-------- EXERCISE PASSAGE

5 Questions with Boulder’s Cocona CEO Jeff Bowman

5 questions with Boulder’s Cocona CEO Jeff Bowman

By Sarah Kuta / September 9, 2017
It’s a nearly universal experience: You climb into bed and snuggle up with your pillow. Three minutes later, you’re too hot so you stick one foot out from under the blankets.
The team at Boulder-based Cocona has figured out a solution to that problem. They’ve developed a technology that can be incorporated into sheets, clothes, shoes, towels and other items to keep your body at a comfortable temperature—37.5 degrees Celsius, to be exact.
In fact, that temperature was the inspiration for the company’s fabric technology arm, 37.5 Technology. The company takes activated carbon from coconut shells or volcanic sands and infuses it into fibers that are then used in apparel, bedding, footwear, accessories and other products.
We sat down with Jeff Bowman, CEO of Cocona, to learn more about this innovative idea.
This interview has been edited for length and clarity.

----------------

■ EXERCISE INSTRUCTIONS ■
According to the interview introduction on Cocona, from which two sources does the company take its activated carbon?

-------- RECORDED INFORMATION

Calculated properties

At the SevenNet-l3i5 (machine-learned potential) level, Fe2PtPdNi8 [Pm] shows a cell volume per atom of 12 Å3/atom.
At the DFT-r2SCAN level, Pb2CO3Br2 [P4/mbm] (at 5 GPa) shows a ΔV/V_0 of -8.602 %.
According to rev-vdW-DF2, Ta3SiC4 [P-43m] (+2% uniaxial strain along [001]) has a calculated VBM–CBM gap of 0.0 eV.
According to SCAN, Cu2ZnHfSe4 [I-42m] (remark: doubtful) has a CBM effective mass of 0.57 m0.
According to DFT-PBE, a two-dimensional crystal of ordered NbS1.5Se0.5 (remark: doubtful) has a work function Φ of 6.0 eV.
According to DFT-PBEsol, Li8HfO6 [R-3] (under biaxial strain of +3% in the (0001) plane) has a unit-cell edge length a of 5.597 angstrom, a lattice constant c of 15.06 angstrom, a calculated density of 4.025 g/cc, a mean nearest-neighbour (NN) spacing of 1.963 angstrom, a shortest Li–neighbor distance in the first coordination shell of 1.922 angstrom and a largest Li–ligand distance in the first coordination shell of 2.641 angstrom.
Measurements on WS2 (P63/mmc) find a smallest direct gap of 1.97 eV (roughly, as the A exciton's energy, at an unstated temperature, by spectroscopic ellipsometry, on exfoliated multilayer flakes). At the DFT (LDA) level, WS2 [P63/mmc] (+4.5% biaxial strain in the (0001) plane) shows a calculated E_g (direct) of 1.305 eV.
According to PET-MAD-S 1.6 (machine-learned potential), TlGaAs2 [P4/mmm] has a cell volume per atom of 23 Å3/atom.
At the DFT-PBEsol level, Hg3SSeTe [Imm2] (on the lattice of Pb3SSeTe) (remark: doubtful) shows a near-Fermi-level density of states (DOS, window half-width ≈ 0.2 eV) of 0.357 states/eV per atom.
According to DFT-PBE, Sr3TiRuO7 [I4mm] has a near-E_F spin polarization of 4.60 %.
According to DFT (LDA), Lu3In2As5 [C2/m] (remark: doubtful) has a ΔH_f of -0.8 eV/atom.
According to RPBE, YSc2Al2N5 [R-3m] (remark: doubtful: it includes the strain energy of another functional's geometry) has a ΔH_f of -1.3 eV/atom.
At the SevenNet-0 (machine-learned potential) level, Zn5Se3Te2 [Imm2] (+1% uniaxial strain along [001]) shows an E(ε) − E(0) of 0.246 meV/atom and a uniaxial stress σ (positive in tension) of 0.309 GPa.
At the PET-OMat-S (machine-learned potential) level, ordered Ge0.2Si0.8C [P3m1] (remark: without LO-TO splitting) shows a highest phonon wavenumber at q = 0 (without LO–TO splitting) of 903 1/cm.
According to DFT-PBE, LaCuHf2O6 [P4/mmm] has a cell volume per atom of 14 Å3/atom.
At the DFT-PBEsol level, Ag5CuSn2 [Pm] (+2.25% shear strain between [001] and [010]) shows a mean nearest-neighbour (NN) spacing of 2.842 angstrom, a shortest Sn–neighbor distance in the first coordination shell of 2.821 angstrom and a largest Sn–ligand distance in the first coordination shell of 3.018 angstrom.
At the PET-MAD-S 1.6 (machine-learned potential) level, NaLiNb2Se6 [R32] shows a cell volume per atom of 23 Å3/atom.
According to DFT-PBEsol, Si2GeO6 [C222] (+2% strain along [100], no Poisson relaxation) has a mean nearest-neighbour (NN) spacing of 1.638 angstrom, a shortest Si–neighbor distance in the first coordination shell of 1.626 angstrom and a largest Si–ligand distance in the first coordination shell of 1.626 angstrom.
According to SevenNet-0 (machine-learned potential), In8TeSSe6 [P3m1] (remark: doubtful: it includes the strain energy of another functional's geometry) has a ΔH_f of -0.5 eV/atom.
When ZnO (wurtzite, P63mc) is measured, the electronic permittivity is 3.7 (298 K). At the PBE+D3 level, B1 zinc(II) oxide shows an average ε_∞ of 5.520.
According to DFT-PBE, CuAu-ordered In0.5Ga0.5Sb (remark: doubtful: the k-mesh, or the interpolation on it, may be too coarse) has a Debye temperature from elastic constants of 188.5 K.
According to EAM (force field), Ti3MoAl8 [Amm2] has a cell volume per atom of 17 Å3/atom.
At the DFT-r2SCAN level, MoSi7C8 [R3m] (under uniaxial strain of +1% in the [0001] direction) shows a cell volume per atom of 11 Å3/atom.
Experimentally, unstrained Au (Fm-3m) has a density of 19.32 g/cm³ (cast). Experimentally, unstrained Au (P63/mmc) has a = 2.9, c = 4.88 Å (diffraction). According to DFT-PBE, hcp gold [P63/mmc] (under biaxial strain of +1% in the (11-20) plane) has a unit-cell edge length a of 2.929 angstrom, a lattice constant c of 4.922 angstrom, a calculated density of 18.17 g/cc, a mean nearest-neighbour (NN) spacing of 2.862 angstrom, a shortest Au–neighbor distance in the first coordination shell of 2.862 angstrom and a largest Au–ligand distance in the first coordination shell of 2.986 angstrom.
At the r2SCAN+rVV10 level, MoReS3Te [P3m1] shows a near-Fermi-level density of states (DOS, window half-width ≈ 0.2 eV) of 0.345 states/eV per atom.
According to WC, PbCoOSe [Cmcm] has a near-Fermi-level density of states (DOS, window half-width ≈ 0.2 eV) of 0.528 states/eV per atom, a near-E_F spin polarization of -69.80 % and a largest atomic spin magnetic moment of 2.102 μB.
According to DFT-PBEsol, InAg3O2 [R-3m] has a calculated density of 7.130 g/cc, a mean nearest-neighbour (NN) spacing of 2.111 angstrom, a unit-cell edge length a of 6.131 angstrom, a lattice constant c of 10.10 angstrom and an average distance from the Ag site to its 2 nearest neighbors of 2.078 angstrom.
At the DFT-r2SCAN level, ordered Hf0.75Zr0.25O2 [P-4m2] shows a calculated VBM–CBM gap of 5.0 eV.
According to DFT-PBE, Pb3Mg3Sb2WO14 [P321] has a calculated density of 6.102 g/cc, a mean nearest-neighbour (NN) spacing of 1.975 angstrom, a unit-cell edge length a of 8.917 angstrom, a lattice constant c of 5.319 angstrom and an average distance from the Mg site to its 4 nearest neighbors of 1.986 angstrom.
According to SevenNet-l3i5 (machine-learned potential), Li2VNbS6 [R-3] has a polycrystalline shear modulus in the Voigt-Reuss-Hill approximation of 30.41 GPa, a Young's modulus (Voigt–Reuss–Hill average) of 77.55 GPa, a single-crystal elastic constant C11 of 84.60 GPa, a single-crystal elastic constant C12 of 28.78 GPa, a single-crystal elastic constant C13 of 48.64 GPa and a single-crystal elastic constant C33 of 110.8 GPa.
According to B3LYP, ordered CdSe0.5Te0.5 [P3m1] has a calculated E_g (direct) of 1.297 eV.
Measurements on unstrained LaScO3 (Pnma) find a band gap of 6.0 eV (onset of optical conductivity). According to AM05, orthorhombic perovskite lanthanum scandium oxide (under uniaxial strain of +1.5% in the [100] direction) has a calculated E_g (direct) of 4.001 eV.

----------------

■ TASK RESULT ■
Coconut shells or volcanic sands.